{wearing: dress from bali, rubi sandals}

Augustus Waters once said, “I fear oblivion … I intend to live an extraordinary life. To be remembered. If I’m scared of anything, it’s not doing that.” I confess to sharing Gus’ fear, but before you go all Hazel Grace and lecture me that we’ll all be forgotten at some point, that doesn’t mean I can’t leave a mark and make a difference, no matter how small, now.

Before I left for Singapore, I remember telling my friends that I didn’t want to be forgotten. Life goes on, I’m well aware of it. But to stop existing in someone’s life, and I don’t just mean being physically apart, is very unsettling for me. Like the saying goes: you die twice in this world, one is your actual death, and the second is when your name is spoken the last time. For people that we used to know, sometimes the second one happens before the actual.

It’s one thing to be forgotten, but to be deliberately erased is another. It feels like a punch to the stomach when someone chooses to rid themselves of you. If the person is not a hundred percent asshole, chances are they didn’t do it to hurt you per se. For one thing, we encounter the tip that “we need to cut of people who no longer contribute to our happiness or wellbeing” almost always when going through betterment lists for millenials. When you find yourself in this scenario, you have to put yourself in the other person’s shoe. Or Clementine’s. Or Noel’s. Or sometimes even a different pair of yours.

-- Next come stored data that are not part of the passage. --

First-principles data

- polar orthorhombic (Pca21) Hf0.5Zr0.5O2 with Y on 6.25% of the cation sites and compensating vacancies on 1.56% of the O sites, clamped to the polar phase's (111) plane at +3% biaxial strain, in its own lowest orientation, one quasi-random Hf15Zr15Y2O63 cell: r²SCAN (remark: not checked against measurements) energy relative to the polar Pca21 film 0.0 meV per formula unit
- monoclinic (P21/c) HfO2 with Ca on 3.12% of the cation sites and compensating vacancies on 1.56% of the O sites, clamped to the polar phase's (001) plane at -2% biaxial strain, in its own lowest orientation, one quasi-random Hf31CaO63 cell: r2SCAN+rVV10 (remark: not checked against measurements) energy relative to the polar Pca21 film -26.9 meV per formula unit
- monoclinic HfO$_2$, space group P21/c, doped with magnesium (3.12% of cation sites) and containing 1.56% compensating oxygen vacancies, ε$_{xx}$ = ε$_{yy}$ = +2% referred to the polar phase's (111) plane, this phase's own lowest-energy orientation, one SQS realization, Hf$_{31}$MgO$_{63}$: LDA (remark: not checked against measurements) energy relative to the polar Pca21 film -16.1 meV per formula unit
- Pca2₁ ZrO$_2$ with 3.12% Sr on cation sites, compensated by vacancies on 1.56% of O sites, ε$_{xx}$ = ε$_{yy}$ = +3% referred to the polar phase's (001) plane, this phase's own lowest-energy orientation, one SQS realization, Zr$_{31}$SrO$_{63}$: r2SCAN+rVV10 (remark: not checked against measurements) energy relative to the polar Pca21 film -24.4 meV per formula unit
- Pca2₁ Hf$_{0.5}$Zr$_{0.5}$O$_2$ with 3.12% Ca on cation sites, compensated by vacancies on 1.56% of O sites, ε$_{xx}$ = ε$_{yy}$ = 0% referred to the polar phase's (111) plane, this phase's own lowest-energy orientation, one SQS realization, Zr$_{16}$Hf$_{15}$CaO$_{63}$: r²SCAN (remark: not checked against measurements) energy relative to the polar Pca21 film 0.0 meV per formula unit
- Pca2₁ Hf$_{0.5}$Zr$_{0.5}$O$_2$ with 6.25% Gd on cation sites, compensated by vacancies on 1.56% of O sites, ε$_{xx}$ = ε$_{yy}$ = 0% referred to the polar phase's (111) plane, this phase's own lowest-energy orientation, one SQS realization, Hf$_{15}$Zr$_{15}$Gd$_2$O$_{63}$: r²SCAN (remark: not checked against measurements) energy relative to the polar Pca21 film 0.0 meV per formula unit
- cerium-doped Hf$_{0.5}$Zr$_{0.5}$O$_2$, monoclinic P21/c polymorph, 6.25% cation-site doping, ε$_{xx}$ = ε$_{yy}$ = +2% referred to the polar phase's (111) plane, this phase's own lowest-energy orientation, one SQS realization, Hf$_{15}$Zr$_{15}$Ce$_2$O$_{64}$: GGA-PBEsol (remark: not checked against measurements) energy relative to the polar Pca21 film -12.6 meV per formula unit
- tetragonal (P42/nmc) Hf0.5Zr0.5O2 with Ga on 6.25% of the cation sites and compensating vacancies on 1.56% of the O sites, clamped to the polar phase's (001) plane at -2% biaxial strain, in its own lowest orientation, one quasi-random Hf15Zr15Ga2O63 cell: LDA (remark: the same calculation in r2SCAN+rVV10 missed its lab check; the tetragonal cell is distorted, and is tetragonal only on average) energy relative to the polar Pca21 film -8.0 meV per formula unit
- monoclinic ZrO$_2$, space group P21/c, doped with calcium (3.12% of cation sites) and containing 1.56% compensating oxygen vacancies, ε$_{xx}$ = ε$_{yy}$ = -3% referred to the polar phase's (001) plane, this phase's own lowest-energy orientation, one SQS realization, Zr$_{31}$CaO$_{63}$: LDA (remark: not checked against measurements) energy relative to the polar Pca21 film -17.5 meV per formula unit
- orthorhombic antipolar ZrO$_2$ (space group No. 61, Pbca) containing yttrium on 6.25% of its cation sites and charge-balancing oxygen vacancies on 1.56% of its O sites, ε$_{xx}$ = ε$_{yy}$ = -1% referred to the polar phase's (001) plane, this phase's own lowest-energy orientation, one SQS realization, Zr$_{30}$Y$_2$O$_{63}$: LDA (remark: not checked against measurements) energy relative to the polar Pca21 film -12.0 meV per formula unit
- Pca2₁ ZrO$_2$ with 6.25% Gd on cation sites, compensated by vacancies on 1.56% of O sites, ε$_{xx}$ = ε$_{yy}$ = -2% referred to the polar phase's (001) plane, this phase's own lowest-energy orientation, one SQS realization, Zr$_{30}$Gd$_2$O$_{63}$: r²SCAN (remark: not checked against measurements) energy relative to the polar Pca21 film -24.3 meV per formula unit
- orthorhombic antipolar ZrO$_2$ (space group No. 61, Pbca) containing scandium on 6.25% of its cation sites and charge-balancing oxygen vacancies on 1.56% of its O sites, ε$_{xx}$ = ε$_{yy}$ = -3% referred to the polar phase's (111) plane, this phase's own lowest-energy orientation, one SQS realization, Zr$_{30}$Sc$_2$O$_{63}$: GGA-PBEsol (remark: not checked against measurements) energy relative to the polar Pca21 film -14.0 meV per formula unit
- Hf$_{0.5}$Zr$_{0.5}$O$_2$:Ge (Pca2₁, Ge on 6.25% of cation sites), ε$_{xx}$ = ε$_{yy}$ = +1% referred to the polar phase's (001) plane, this phase's own lowest-energy orientation, one SQS realization, Hf$_{15}$Zr$_{15}$Ge$_2$O$_{64}$: LDA (remark: not checked against measurements) energy relative to the polar Pca21 film -4.5 meV per formula unit
- polar Pca2₁ orthorhombic ZrO$_2$, lattice-matched to the polar phase's (001) plane under -2% biaxial strain, in its own preferred orientation by energy: r²SCAN (remark: not checked against measurements) energy relative to the polar Pca21 film -21.9 meV per formula unit
- polar Pca2₁ orthorhombic HfO$_2$, lattice-matched to the polar phase's (011) plane under -3% biaxial strain, in its own preferred orientation by energy: LDA (remark: not checked against measurements) energy relative to the polar Pca21 film 0.0 meV per formula unit
- monoclinic HfO$_2$, space group P21/c, doped with strontium (3.12% of cation sites) and containing 1.56% compensating oxygen vacancies, ε$_{xx}$ = ε$_{yy}$ = -2% referred to the polar phase's (111) plane, this phase's own lowest-energy orientation, one SQS realization, Hf$_{31}$SrO$_{63}$: GGA-PBEsol (remark: not checked against measurements; the monoclinic phase is strongly distorted) energy relative to the polar Pca21 film 12.3 meV per formula unit
- antipolar orthorhombic (Pbca) Hf0.5Zr0.5O2 with Mg on 3.12% of the cation sites and compensating vacancies on 1.56% of the O sites, clamped to the polar phase's (111) plane at -1% biaxial strain, in its own lowest orientation, one quasi-random Zr16Hf15MgO63 cell: r²SCAN (remark: not checked against measurements) energy relative to the polar Pca21 film -12.9 meV per formula unit
- tetragonal (P42/nmc) HfO2 with Al on 6.25% of the cation sites and compensating vacancies on 1.56% of the O sites, clamped to the polar phase's (001) plane at -1% biaxial strain, in its own lowest orientation, one quasi-random Hf30Al2O63 cell: r²SCAN (remark: the same calculation in r2SCAN+rVV10 missed its lab check; the tetragonal cell is distorted, and is tetragonal only on average) energy relative to the polar Pca21 film 25.4 meV per formula unit
- orthorhombic antipolar Hf$_{0.5}$Zr$_{0.5}$O$_2$ (space group No. 61, Pbca) containing lanthanum on 6.25% of its cation sites and charge-balancing oxygen vacancies on 1.56% of its O sites, ε$_{xx}$ = ε$_{yy}$ = +3% referred to the polar phase's (001) plane, this phase's own lowest-energy orientation, one SQS realization, Hf$_{15}$Zr$_{15}$La$_2$O$_{63}$: HSE06 on r2SCAN+rVV10 geometries (remark: not checked against measurements) energy relative to the polar Pca21 film -5.7 meV per formula unit
- cerium-doped HfO$_2$, orthorhombic, space group Pbcn (No. 60), 6.25% cation-site doping, ε$_{xx}$ = ε$_{yy}$ = -1% referred to the polar phase's (001) plane, this phase's own lowest-energy orientation, one SQS realization, Hf$_{30}$Ce$_2$O$_{64}$: GGA-PBEsol (remark: not checked against measurements) energy relative to the polar Pca21 film 55.8 meV per formula unit
- orthorhombic antipolar Hf$_{0.5}$Zr$_{0.5}$O$_2$ (space group No. 61, Pbca) containing scandium on 6.25% of its cation sites and charge-balancing oxygen vacancies on 1.56% of its O sites, ε$_{xx}$ = ε$_{yy}$ = +2% referred to the polar phase's (111) plane, this phase's own lowest-energy orientation, one SQS realization, Hf$_{15}$Zr$_{15}$Sc$_2$O$_{63}$: r2SCAN+rVV10 (remark: not checked against measurements) energy relative to the polar Pca21 film -6.6 meV per formula unit
- ZrO$_2$:Ti (Pca2₁, Ti on 6.25% of cation sites), ε$_{xx}$ = ε$_{yy}$ = -1% referred to the polar phase's (111) plane, this phase's own lowest-energy orientation, one SQS realization, Zr$_{30}$Ti$_2$O$_{64}$: LDA (remark: not checked against measurements) energy relative to the polar Pca21 film 0.0 meV per formula unit
- antipolar o-Hf$_{0.5}$Zr$_{0.5}$O$_2$ (Pbca) with Ti substituted at 6.25% of the cation sites, ε$_{xx}$ = ε$_{yy}$ = +1% referred to the polar phase's (111) plane, this phase's own lowest-energy orientation, one SQS realization, Hf$_{15}$Zr$_{15}$Ti$_2$O$_{64}$: HSE06 on r2SCAN+rVV10 geometries (remark: not checked against measurements) energy relative to the polar Pca21 film 4.4 meV per formula unit
- Pca2₁ ZrO$_2$ with 3.12% Mg on cation sites, compensated by vacancies on 1.56% of O sites, ε$_{xx}$ = ε$_{yy}$ = +3% referred to the polar phase's (001) plane, this phase's own lowest-energy orientation, one SQS realization, Zr$_{31}$MgO$_{63}$: r²SCAN (remark: not checked against measurements) energy relative to the polar Pca21 film -22.1 meV per formula unit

That said, the bottomline remains that it sucks when this happens especially if you hold the person in high regard. It makes you feel insecure; that small act, that may or may not even be intended to be personal, becomes an insult to your self worth. It’s like “aww, I don’t mean as much” or “aww, we didn’t mean anything”. But once you get past the shock (of your smashed ego), you’ll realize that you shouldn’t even be bothering. You wouldn’t even be in this situation if you yourself did things differently in the past. As with all relations, it is a two way street. You should’ve kept in contact, you should’ve made conversation, you should’ve been a better friend. There’s no point dwelling. Either fight back or let go. If you choose the latter, the best way to beat oblivion is oblivion. Don’t care and be unaware. Shrug it off, and go back to working on the things that matter. Let this be a reminder that relationships are in constant need for nurturing, because in this case, the fault, dear Brutus, is not in our stars but in ourselves.


And as for worrying about being acknowledged the last time, work on being a person that creates so much positive impact that you affect others on the microlevel. That even if they forget your name, there will be traces of you lingering in their actions even without them consciously knowing it.